--- Assignment 1 ---
According to the thread message on rack heat, which part did the writer's 3801 lose ages ago?
--- Assignment 2 ---
Decide whether each statement agrees with the thread message on rack heat, giving yes or no and quoting the deciding words: (a) The air in the mobile telcom sites is always excellent. (b) In the writer's experience, the switching supplies are close to the end of their life. (c) The caps are easy to change out.

2012-12-11 Thread paul swed
Yes they do assume this. Or at least a standard relay rack. Most of these
units should have come out of mobile telcom sites. The air in these
facilities is reasonable but often not all that great. They do get hot. But
the relay racks are 2 posters nothing else surrounding the racked equipment
so there is the ability to radiate heat.
What started the thread I think was the gear was in a closed 4 post rack.
That would tend to be an oven or allow hot spots to develop.
Further we get gear thats X years old. In my experience the switching
supplies are towards the end of their life. Really just the filter caps.
But as mentioned they are epoxy blocks so you can't easily change the caps
out.
Suspect thats an easy way to fry these supplies. Age + heat = death. :-)
My 3801 lost one of its supplies ages ago. I adapted another newer one in
that I had. Hey what are you going to do.

--- Given entries ---
Relaxed surfaces of Li2SiSSe2 (Cmc21)

Miller indices refer to the conventional cell with roughly a = 12.1 Å, b = 7.0 Å, c = 6.0 Å. A slab's termination, or an adsorbate's site, needn't be the most stable one. Unless it was free, the lattice is the bulk crystal's, which may come from another functional.

A (100) slab (8 Li, 4 S, 8 Se and 4 Si atoms), relaxed in r2SCAN:
24
Lattice="6.0433 0 0 0 7.0236 0 0 0 24.1297" pbc="T T F"
Se 0.593 2.026 6.994
Se 3.614 4.997 6.994
Li 3.05 2.533 7.391
Li 0.029 4.49 7.391
Si 0.129 1.113 8.95
Si 3.151 5.91 8.95
S 3.945 0.936 9.078
S 0.923 6.087 9.078
Se 0.706 2.194 10.807
Se 3.728 4.83 10.807
Li 3.233 2.335 11.023
Li 0.212 4.689 11.023
Li 0.212 1.177 13.106
Li 3.233 5.846 13.106
Se 3.728 1.318 13.322
Se 0.706 5.705 13.322
S 0.923 2.576 15.052
S 3.945 4.448 15.052
Si 3.151 2.398 15.179
Si 0.129 4.625 15.179
Li 0.029 0.978 16.739
Li 3.05 6.045 16.739
Se 3.614 1.486 17.135
Se 0.593 5.538 17.135
W 5.494 0 6
W 8.241 0 6
W -0.916 2.59 6
W 1.831 2.59 6
W 4.578 2.59 6
W 7.325 2.59 6
W -1.831 5.18 6
W 0.916 5.18 6
W 3.663 5.18 6
W 6.41 5.18 6
W -2.747 7.769 6
W 0 7.769 6
W 2.747 7.769 6
W 5.494 7.769 6
W 0.916 1.295 8.243
W 3.663 1.295 8.243
W 6.41 1.295 8.243
W 9.156 1.295 8.243
W 0 3.885 8.243
W 2.747 3.885 8.243
W 5.494 3.885 8.243
W 8.241 3.885 8.243
W -0.916 6.475 8.243
W 1.831 6.475 8.243
W 4.578 6.475 8.243
W 7.325 6.475 8.243
W -1.831 9.064 8.243
W 0.916 9.064 8.243
W 3.663 9.064 8.243
W 6.41 9.064 8.243
W 4.578 2.59 10.438
W 2.747 7.769 10.438
W 0 0 10.47
W 2.739 0.018 10.486
W 5.494 0 10.48
W -0.916 2.59 10.504
W 1.835 2.607 10.486
W 7.322 2.572 10.485
W -1.831 5.18 10.471
W 0.909 5.197 10.486
W 3.662 5.18 10.48
W 6.417 5.162 10.486
W -2.747 7.77 10.504
W 0.004 7.787 10.486
W 5.491 7.752 10.486
W 4.586 10.342 10.486
W 3.753 1.33 12.666
W 6.462 1.262 12.734
W 9.217 1.257 12.707
W -0.061 3.923 12.707
W 2.695 3.918 12.735
W 5.403 3.85 12.666
W 4.631 6.441 12.735
W 7.386 6.436 12.707
W 1.923 6.51 12.667
W 3.572 9.03 12.666
W -1.893 9.103 12.707
W 0.863 9.098 12.735
W 0.947 1.343 12.754
W 8.209 3.836 12.754
W -0.884 6.523 12.753
W 6.378 9.016 12.754
Si 2.732 0.238 14.543
Si 6.427 4.939 14.543
Si 0.901 5.419 14.543
Si 4.596 10.118 14.544
Si 0 0 14.572
Si -1.829 5.178 14.571
Si 8.048 2.302 14.694
Si 1.108 2.876 14.695
Si 6.218 7.482 14.694
Si -0.726 8.056 14.694
Si 5.366 1.786 14.901
Si 3.793 3.392 14.901
Si 3.534 6.965 14.901
Si 1.961 8.572 14.899
Cl 2.864 0.656 16.538
Cl 6.294 4.521 16.538
Cl 1.033 5.837 16.538
Cl 4.462 9.701 16.538
Cl 0.001 0 16.598
Cl -1.831 5.179 16.597
Cl 8.587 2.298 16.669
Cl 0.57 2.88 16.669
Cl 6.757 7.477 16.668
Cl -1.263 8.061 16.669
Cl 5.713 1.456 16.936
Cl 3.445 3.721 16.936
Cl 3.883 6.637 16.936
Cl 1.612 8.901 16.934

A slab (Cl14Si14W64), relaxed in rev-vdW-DF2 with the first 32 atoms held:
92
Lattice="10.9878 0 0 -3.6626 10.3594 0 0 0 25" pbc="T T F"
W 0 0 6
W 2.747 0 6
W 5.494 0 6
W 8.241 0 6
W -0.916 2.59 6
W 1.831 2.59 6
W 4.578 2.59 6
W 7.325 2.59 6
W -1.831 5.18 6
W 0.916 5.18 6
W 3.663 5.18 6
W 6.41 5.18 6
W -2.747 7.769 6
W 0 7.769 6
W 2.747 7.769 6
W 5.494 7.769 6
W 0.916 1.295 8.243
W 3.663 1.295 8.243
W 6.41 1.295 8.243
W 9.156 1.295 8.243
W 0 3.885 8.243
W 2.747 3.885 8.243
W 5.494 3.885 8.243
W 8.241 3.885 8.243
W -0.916 6.475 8.243
W 1.831 6.475 8.243
W 4.578 6.475 8.243
W 7.325 6.475 8.243
W -1.831 9.064 8.243
W 0.916 9.064 8.243
W 3.663 9.064 8.243
W 6.41 9.064 8.243
W 0 7.764 10.441
W 5.487 7.767 10.438
W 5.473 0.004 10.504
W 10.969 -0.001 10.478
W 1.836 2.584 10.501
W 4.581 2.585 10.482
W 7.327 2.585 10.492
W 10.064 2.594 10.468
W -1.808 5.179 10.478
W 0.936 5.189 10.486
W 3.676 5.188 10.492
W 6.425 5.176 10.481
W -2.741 7.774 10.462
W 2.752 7.767 10.496
W -0.925 10.349 10.487
W 4.554 10.356 10.489
W 6.408 8.988 12.641
W 9.156 1.239 12.737
W 0.862 1.331 12.696
W 2.772 3.846 12.714
W 0.015 3.922 12.727
W 8.256 3.861 12.731
W 5.465 3.956 12.703
W 7.373 6.449 12.688
W -0.903 6.547 12.671
W 4.621 6.562 12.716
W 0.908 8.945 12.668
W -1.878 9.093 12.716
W 3.604 9.118 12.735
W 3.631 1.247 12.781
W 6.378 1.381 12.758
W 1.884 6.431 12.759
Si 8.999 5.409 14.524
Si 1.561 10.297 14.531
Si 7.08 10.29 14.54
Si -0.923 2.63 14.565
Si 4.362 2.689 14.611
Si 3.845 5.252 14.566
Si 2.216 0.518 14.69
Si 7.763 0.53 14.715
Si 6.893 3.324 14.685
Si 1.31 4.609 14.69
Si 6.496 7.214 14.818
Si 0.997 7.27 14.933
Si -1.052 8.196 14.884
Si 4.489 8.249 14.869
Cl -1.396 5.422 16.477
Cl 6.704 9.928 16.525
Cl 1.212 9.983 16.52
Cl 4.435 2.523 16.646
Cl 10.031 2.521 16.591
Cl 7.03 3.886 16.647
Cl 1.531 4.043 16.645
Cl 4.165 5.433 16.561
Cl 7.56 0.924 16.733
Cl 1.98 1.007 16.669
Cl 6.837 6.893 16.845
Cl 3.984 8.34 16.882
Cl -1.543 8.373 16.907
Cl 1.331 7.018 16.992
Ir 10.914 2.228 9.938
Ir 3.82 3.565 9.938
Ir 10.369 4.901 9.938
Ir 3.274 6.238 9.938
Ir 9.823 7.575 9.938
Ir 2.729 8.912 9.938
Ir 9.277 10.248 9.938
Ir 2.183 11.585 9.938
Ir 8.732 12.922 9.938
Ir 13.346 1.332 10.722
Ir 6.248 2.669 10.722
Ir 12.801 4.004 10.72
Ir 5.7 5.345 10.72
Ir 12.254 6.679 10.72
Ir 5.156 8.016 10.722
Ir 11.709 9.351 10.72
Ir 4.611 10.688 10.72
Ir 11.162 12.027 10.72
Ir 4.063 13.358 10.723
Ir 2.154 0.441 11.456
Ir 8.695 1.775 11.458
Ir 1.61 3.111 11.459
Ir 8.152 4.45 11.452
Ir 1.06 5.782 11.455
Ir 7.601 7.122 11.456
Ir 0.511 8.458 11.454
Ir 7.055 9.794 11.455
Ir -0.033 11.138 11.455
Ir 6.511 12.468 11.456
Ir 11.192 0.891 12.26
Ir 4.096 2.23 12.281
Ir 10.648 3.565 12.259
Ir 3.552 4.88 12.292
Ir 10.1 6.238 12.26
Ir 3.007 7.563 12.261
Ir 9.554 8.913 12.26
Ir 2.455 10.261 12.262
Ir 9.006 11.584 12.258
Ir 1.902 12.956 12.304
Ir 6.554 1.337 13.11
Ir 13.093 2.672 13.149
Ir 6.006 4.015 13.114
Ir 12.542 5.345 13.139
Ir 5.452 6.683 13.145
Ir 11.995 8.017 13.145
Ir 4.903 9.356 13.139
Ir 11.447 10.687 13.136
Ir 4.363 12.032 13.147
Ir 10.906 13.358 13.15
Ir 8.99 0.44 13.783
Ir 1.856 1.767 13.756
Ir 8.448 3.12 13.781
Ir 1.332 4.46 13.782
Ir 7.894 5.788 13.781
Ir 0.79 7.123 13.778
Ir 7.346 8.462 13.781
Ir 0.241 9.789 13.776
Ir 6.798 11.136 13.782
Ir -0.296 12.458 13.777
Ir 10.814 2.207 14.503
Ir 10.267 4.882 14.504
Ir 3.16 6.243 14.506
Ir 9.719 7.554 14.502
Ir 2.619 8.886 14.497
Ir 9.17 10.227 14.502
Ir 2.08 11.516 14.5
Ir 8.63 12.899 14.502
Ir 4.312 0.845 14.637
Ir 3.756 3.554 14.566
H 6.624 1.835 16.254
C 5.54 1.913 16.32
C 4.815 3.201 16.399
C 3.339 1.384 16.631
C 3.416 2.871 16.59
C 4.67 0.847 16.739
H 5.309 4.114 16.737
H 2.434 0.839 16.893
H 2.686 3.492 17.11
H 2.237 13.25 17.149

A slab (C5H5Ir120), relaxed in rev-vdW-DF2 with the first 60 atoms held:
130
Lattice="13.643 0 0 -2.7286 13.3674 0 0 0 27.5" pbc="T T F"
Ir 6.822 0 6
Ir -0.273 1.337 6
Ir 6.276 2.674 6
Ir -0.819 4.01 6
Ir 5.73 5.347 6
Ir -1.364 6.684 6
Ir 5.184 8.02 6
Ir -1.91 9.357 6
Ir 4.639 10.694 6
Ir -2.456 12.031 6
Ir 2.183 0.446 6.788
Ir 8.732 1.782 6.788
Ir 1.637 3.119 6.788
Ir 8.186 4.456 6.788
Ir 1.091 5.792 6.788
Ir 7.64 7.129 6.788
Ir 0.546 8.466 6.788
Ir 7.094 9.803 6.788
Ir 0 11.139 6.788
Ir 6.549 12.476 6.788
Ir 11.187 0.891 7.575
Ir 4.093 2.228 7.575
Ir 10.642 3.565 7.575
Ir 3.547 4.901 7.575
Ir 10.096 6.238 7.575
Ir 3.002 7.575 7.575
Ir 9.55 8.912 7.575
Ir 2.456 10.248 7.575
Ir 9.004 11.585 7.575
Ir 1.91 12.922 7.575
Ir 0 0 8.363
Ir 6.549 1.337 8.363
Ir -0.546 2.674 8.363
Ir 6.003 4.01 8.363
Ir -1.091 5.347 8.363
Ir 5.457 6.684 8.363
Ir -1.637 8.02 8.363
Ir 4.912 9.357 8.363
Ir -2.183 10.694 8.363
Ir 4.366 12.031 8.363
Ir 9.004 0.446 9.151
Ir 1.91 1.782 9.151
Ir 8.459 3.119 9.151
Ir 1.364 4.456 9.151
Ir 7.913 5.792 9.151
Ir 0.819 7.129 9.151
Ir 7.367 8.466 9.151
Ir 0.273 9.803 9.151
Ir 6.822 11.139 9.151
Ir -0.273 12.476 9.151
Ir 4.366 0.891 9.938
Ir 10.914 2.228 9.938
Ir 3.82 3.565 9.938
Ir 10.369 4.901 9.938
Ir 3.274 6.238 9.938
Ir 9.823 7.575 9.938
Ir 2.729 8.912 9.938
Ir 9.277 10.248 9.938
Ir 2.183 11.585 9.938
Ir 8.732 12.922 9.938
Ir 13.346 1.334 10.72
Ir 6.248 2.664 10.72
Ir 12.8 4.006 10.721
Ir 5.7 5.341 10.725
Ir 12.255 6.678 10.72
Ir 5.154 8.019 10.721
Ir 11.708 9.353 10.721
Ir 4.611 10.69 10.721
Ir 11.163 12.025 10.721
Ir 4.066 13.362 10.72
Ir 2.149 0.443 11.456
Ir 8.695 1.775 11.455
Ir 1.608 3.115 11.456
Ir 8.151 4.449 11.456
Ir 1.063 5.785 11.455
Ir 7.603 7.122 11.455
Ir 0.514 8.456 11.456
Ir 7.056 9.796 11.455
Ir -0.034 11.133 11.453
Ir 6.51 12.469 11.455
Ir 11.192 0.892 12.259
Ir 4.091 2.251 12.29
Ir 10.645 3.565 12.26
Ir 3.548 4.902 12.299
Ir 10.1 6.24 12.259
Ir 3.009 7.553 12.291
Ir 9.553 8.913 12.26
Ir 2.462 10.239 12.261
Ir 9.008 11.587 12.26
Ir 1.912 12.934 12.261
Ir 13.637 0.002 13.142
Ir 6.545 1.339 13.146
Ir 13.089 2.667 13.145
Ir 6.008 4.008 13.111
Ir 12.54 5.352 13.146
Ir 5.46 6.69 13.11
Ir 12 8.019 13.141
Ir 4.908 9.356 13.145
Ir 11.452 10.694 13.147
Ir 4.359 12.03 13.139
Ir 8.983 0.443 13.781
Ir 1.894 1.775 13.779
Ir 8.442 3.115 13.783
Ir 1.303 4.445 13.757
Ir 7.902 5.79 13.782
Ir 0.799 7.13 13.78
Ir 7.351 8.464 13.783
Ir 0.241 9.805 13.777
Ir 6.801 11.136 13.782
Ir -0.301 12.463 13.777
Ir 4.264 0.833 14.501
Ir 10.812 2.206 14.503
Ir 10.268 4.88 14.504
Ir 9.722 7.556 14.504
Ir 2.611 8.927 14.502
Ir 9.175 10.23 14.502
Ir 2.074 11.563 14.497
Ir 8.628 12.901 14.501
Ir 3.743 3.525 14.597
Ir 3.186 6.246 14.6
H 6.072 5.435 16.354
C 5.01 5.212 16.461
C 4.459 3.891 16.6
C 3.017 4.032 16.608
C 2.711 5.491 16.608
C 3.976 6.199 16.607
H 5.035 3.03 16.94
H 4.156 7.218 16.949
H 2.325 3.292 17.007
H 1.779 5.891 17.004

A slab (C5H5Ir120), relaxed in rev-vdW-DF2 with the first 60 atoms held:
130
Lattice="13.643 0 0 -2.7286 13.3674 0 0 0 27.5" pbc="T T F"
Ir 6.822 0 6
Ir -0.273 1.337 6
Ir 6.276 2.674 6
Ir -0.819 4.01 6
Ir 5.73 5.347 6
Ir -1.364 6.684 6
Ir 5.184 8.02 6
Ir -1.91 9.357 6
Ir 4.639 10.694 6
Ir -2.456 12.031 6
Ir 2.183 0.446 6.788
Ir 8.732 1.782 6.788
Ir 1.637 3.119 6.788
Ir 8.186 4.456 6.788
Ir 1.091 5.792 6.788
Ir 7.64 7.129 6.788
Ir 0.546 8.466 6.788
Ir 7.094 9.803 6.788
Ir 0 11.139 6.788
Ir 6.549 12.476 6.788
Ir 11.187 0.891 7.575
Ir 4.093 2.228 7.575
Ir 10.642 3.565 7.575
Ir 3.547 4.901 7.575
Ir 10.096 6.238 7.575
Ir 3.002 7.575 7.575
Ir 9.55 8.912 7.575
Ir 2.456 10.248 7.575
Ir 9.004 11.585 7.575
Ir 1.91 12.922 7.575
Ir 0 0 8.363
Ir 6.549 1.337 8.363
Ir -0.546 2.674 8.363
Ir 6.003 4.01 8.363
Ir -1.091 5.347 8.363
Ir 5.457 6.684 8.363
Ir -1.637 8.02 8.363
Ir 4.912 9.357 8.363
Ir -2.183 10.694 8.363
Ir 4.366 12.031 8.363
Ir 9.004 0.446 9.151
Ir 1.91 1.782 9.151
Ir 8.459 3.119 9.151
Ir 1.364 4.456 9.151
Ir 7.913 5.792 9.151
Ir 0.819 7.129 9.151
Ir 7.367 8.466 9.151
Ir 0.273 9.803 9.151
Ir 6.822 11.139 9.151
Ir -0.273 12.476 9.151
Ir 4.366 0.891 9.938
Ir 10.914 2.228 9.938
Ir 3.82 3.565 9.938
Ir 10.369 4.901 9.938
Ir 3.274 6.238 9.938
Ir 9.823 7.575 9.938
Ir 2.729 8.912 9.938
Ir 9.277 10.248 9.938
Ir 2.183 11.585 9.938
Ir 8.732 12.922 9.938
Ir 13.345 1.332 10.717
Ir 6.248 2.669 10.72
Ir 12.801 4.01 10.723
Ir 5.704 5.343 10.722
Ir 12.261 6.681 10.723
Ir 5.16 8.016 10.725
Ir 11.711 9.349 10.724
Ir 4.611 10.689 10.722
Ir 11.162 12.026 10.717
Ir 4.065 13.362 10.721
Ir 2.148 0.439 11.447
Ir 8.693 1.775 11.456
Ir 1.604 3.121 11.455
Ir 8.149 4.449 11.454
Ir 1.058 5.807 11.49
Ir 7.606 7.122 11.456
Ir 0.52 8.441 11.489
Ir 7.059 9.796 11.457
Ir -0.03 11.126 11.455
Ir 6.509 12.468 11.455
Ir 11.189 0.892 12.259
Ir 4.095 2.239 12.258
Ir 10.644 3.565 12.261
Ir 3.545 4.931 12.286
Ir 10.099 6.239 12.263
Ir 3.007 7.577 12.278
Ir 9.552 8.913 12.264
Ir 2.465 10.222 12.285
Ir 9.007 11.586 12.26
Ir 1.916 12.913 12.259
Ir 6.541 1.337 13.142
Ir 13.082 2.664 13.14
Ir 5.997 4.014 13.143
Ir 12.533 5.342 13.126
Ir 5.457 6.691 13.141
Ir 11.987 8.02 13.125
Ir 4.913 9.354 13.14
Ir 11.443 10.7 13.139
Ir 4.36 12.027 13.142
Ir 10.901 13.366 13.141
Ir 8.981 0.442 13.78
Ir 1.879 1.769 13.774
Ir 8.436 3.115 13.781
Ir 1.339 4.407 13.757
Ir 7.894 5.789 13.783
Ir 7.351 8.464 13.782
Ir 0.23 9.839 13.758
Ir 6.804 11.136 13.782
Ir -0.307 12.476 13.774
Ir 0.754 7.117 13.972
Ir 4.258 0.87 14.496
Ir 10.808 2.207 14.503
Ir 3.726 3.499 14.497
Ir 10.26 4.88 14.506
Ir 9.717 7.552 14.509
Ir 2.67 8.95 14.547
Ir 9.175 10.229 14.506
Ir 2.07 11.609 14.497
Ir 8.625 12.903 14.504
Ir 3.231 6.177 14.55
C 0.825 6.409 16.121
C 0.555 7.809 16.125
H 0.07 5.638 16.277
H -0.433 8.244 16.28
C 2.269 6.199 16.43
C 1.817 8.541 16.432
C 2.859 7.526 16.581
H 2.586 5.355 17.047
H 3.811 7.71 17.076
H 1.798 9.436 17.06

A slab (Ir120), relaxed in rev-vdW-DF2 with the first 60 atoms held:
120
Lattice="13.643 0 0 -2.7286 13.3674 0 0 0 22.5" pbc="T T F"
Ir 6.822 0 6
Ir -0.273 1.337 6
Ir 6.276 2.674 6
Ir -0.819 4.01 6
Ir 5.73 5.347 6
Ir -1.364 6.684 6
Ir 5.184 8.02 6
Ir -1.91 9.357 6
Ir 4.639 10.694 6
Ir -2.456 12.031 6
Ir 2.183 0.446 6.788
Si 4.014 2.195 10.47
Ge 5.42 4.117 10.462
Si 5.433 7.979 10.483
Si 4.039 9.856 10.475
Si 8.136 2.172 12.324
Si 1.32 4.081 12.345
Si 2.68 2.165 12.399
Si 6.784 4.075 12.417
Ge 2.68 6.043 12.372
Ge 8.138 6.035 12.379
Si 1.31 7.999 12.412
Si 6.743 7.971 12.442
Si 2.71 9.879 12.423
Ge 8.165 9.876 12.391
Si 1.343 11.782 12.365
Si 6.779 11.813 12.402
Si 4.059 2.135 14.308
Ge 9.523 2.181 14.254
Si 5.426 4.038 14.336
Si 0.008 4.12 14.287
Si 9.532 6.037 14.3
Si 5.42 11.787 14.321
Ge 4.096 6.03 14.36
Si -0.019 7.95 14.363
Si 5.42 7.998 14.403
Si 9.482 9.826 14.385
Si 4.028 9.887 14.399
Ge 0.015 11.744 14.355
Si 1.46 4.054 16.139
Ge 8.069 6.018 16.177
Si 2.78 2.122 16.267
Ge 8.197 2.135 16.266
Si 6.751 4.042 16.263
Si 2.727 5.989 16.304
Si 8.07 9.844 16.273
Si 1.351 11.806 16.345
Si 6.754 11.771 16.252
Ge 1.314 7.933 16.377
Si 6.662 7.965 16.409
Si 2.72 9.888 16.4
Si 0.164 4.121 18.031
Si 9.517 5.888 18.017
Si 4.124 2.128 18.216
Si 9.653 2.256 18.176
Si 5.459 4.051 18.232
Si 9.415 9.887 18.176
Si 5.478 11.753 18.226
Si 4.022 5.9 18.262
Si 10.685 7.898 18.269
Si -0.047 11.738 18.264
Si 5.25 7.885 18.409
Si 4.008 9.942 18.418
O 8.571 5.467 19.3
H 3.203 2.123 19.393
O 8.631 2.711 19.386
O 1.007 4.24 19.449
O 6.508 11.729 19.512
O 6.388 4.048 19.599
O 8.538 10.022 19.567
O 0.827 11.469 19.629
O 3.151 5.756 19.651
O 6.071 7.635 19.828
O 3.14 10.271 19.791
Si 7.971 4.095 19.926
Si 1.895 5.142 20.465
Si 7.46 10.826 20.463
Si 0.323 7.791 20.558
Si 1.757 10.566 20.608
O 1.046 6.403 21.023
O 1.139 9.123 20.988
H 9.89 7.837 21.206
O 6.614 9.718 21.273
Si 6.082 8.191 21.35
O 8.322 4.154 21.465
O 8.171 11.828 21.511
O 2.357 4.175 21.666
O 4.612 8.237 22.028
O 1.86 11.393 21.973
O 6.971 7.231 22.309
O 4.836 3.802 22.476
O 6.658 2.018 22.835
Si 3.269 3.468 22.791
O 3.076 1.853 22.907
Si 7.71 0.815 22.976
Si 8.663 4.634 22.952
O 9.141 6.182 23.046
Si 1.898 0.786 23.293
Si 6.036 3.353 23.486
O 9.867 3.729 23.493
Si 8.066 7.308 23.528
O 0.605 1.714 23.589
O 7.242 4.41 23.716
Si 4.455 8.313 23.651
O 8.383 8.905 23.656
O 6.95 11.179 23.727
O 8.974 1.263 23.848
O 3.203 9.226 24.026
Si 10.143 2.311 24.216
O 4.244 6.813 24.227
O 2.933 4.037 24.272
O 5.809 8.954 24.289
Si 7.209 9.757 24.417
O 2.028 11.396 24.597
O 5.334 3.123 24.932
O 7.735 6.88 25.064
Si 2.255 9.883 25.187
Si 3.943 3.731 25.518
O 0.998 8.972 25.512
Si 3.682 6.592 25.747
O 10.122 2.574 25.814
O 2.1 6.763 25.798
O 10.194 7.264 25.984
O 7.608 10.048 25.954
O 8.996 4.924 26.278
O 4.179 5.137 26.27
Si 8.8 6.536 26.263
O 3.302 2.624 26.481
H 6.27 12.157 26.503
Si 0.829 7.51 26.558
O 4.401 7.725 26.642
O 3.127 10.062 26.566
Si 9.481 3.539 26.956
Si 6.728 10.876 27.047
Si 4.151 9.136 27.382
O 5.521 9.943 27.506
O 8.142 7.089 27.64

--- Solution 1 ---
One of its supplies.

--- Solution 2 ---
(a) No: "reasonable but often not all that great". (b) Yes: "the switching supplies are towards the end of their life". (c) No: "you can't easily change the caps out".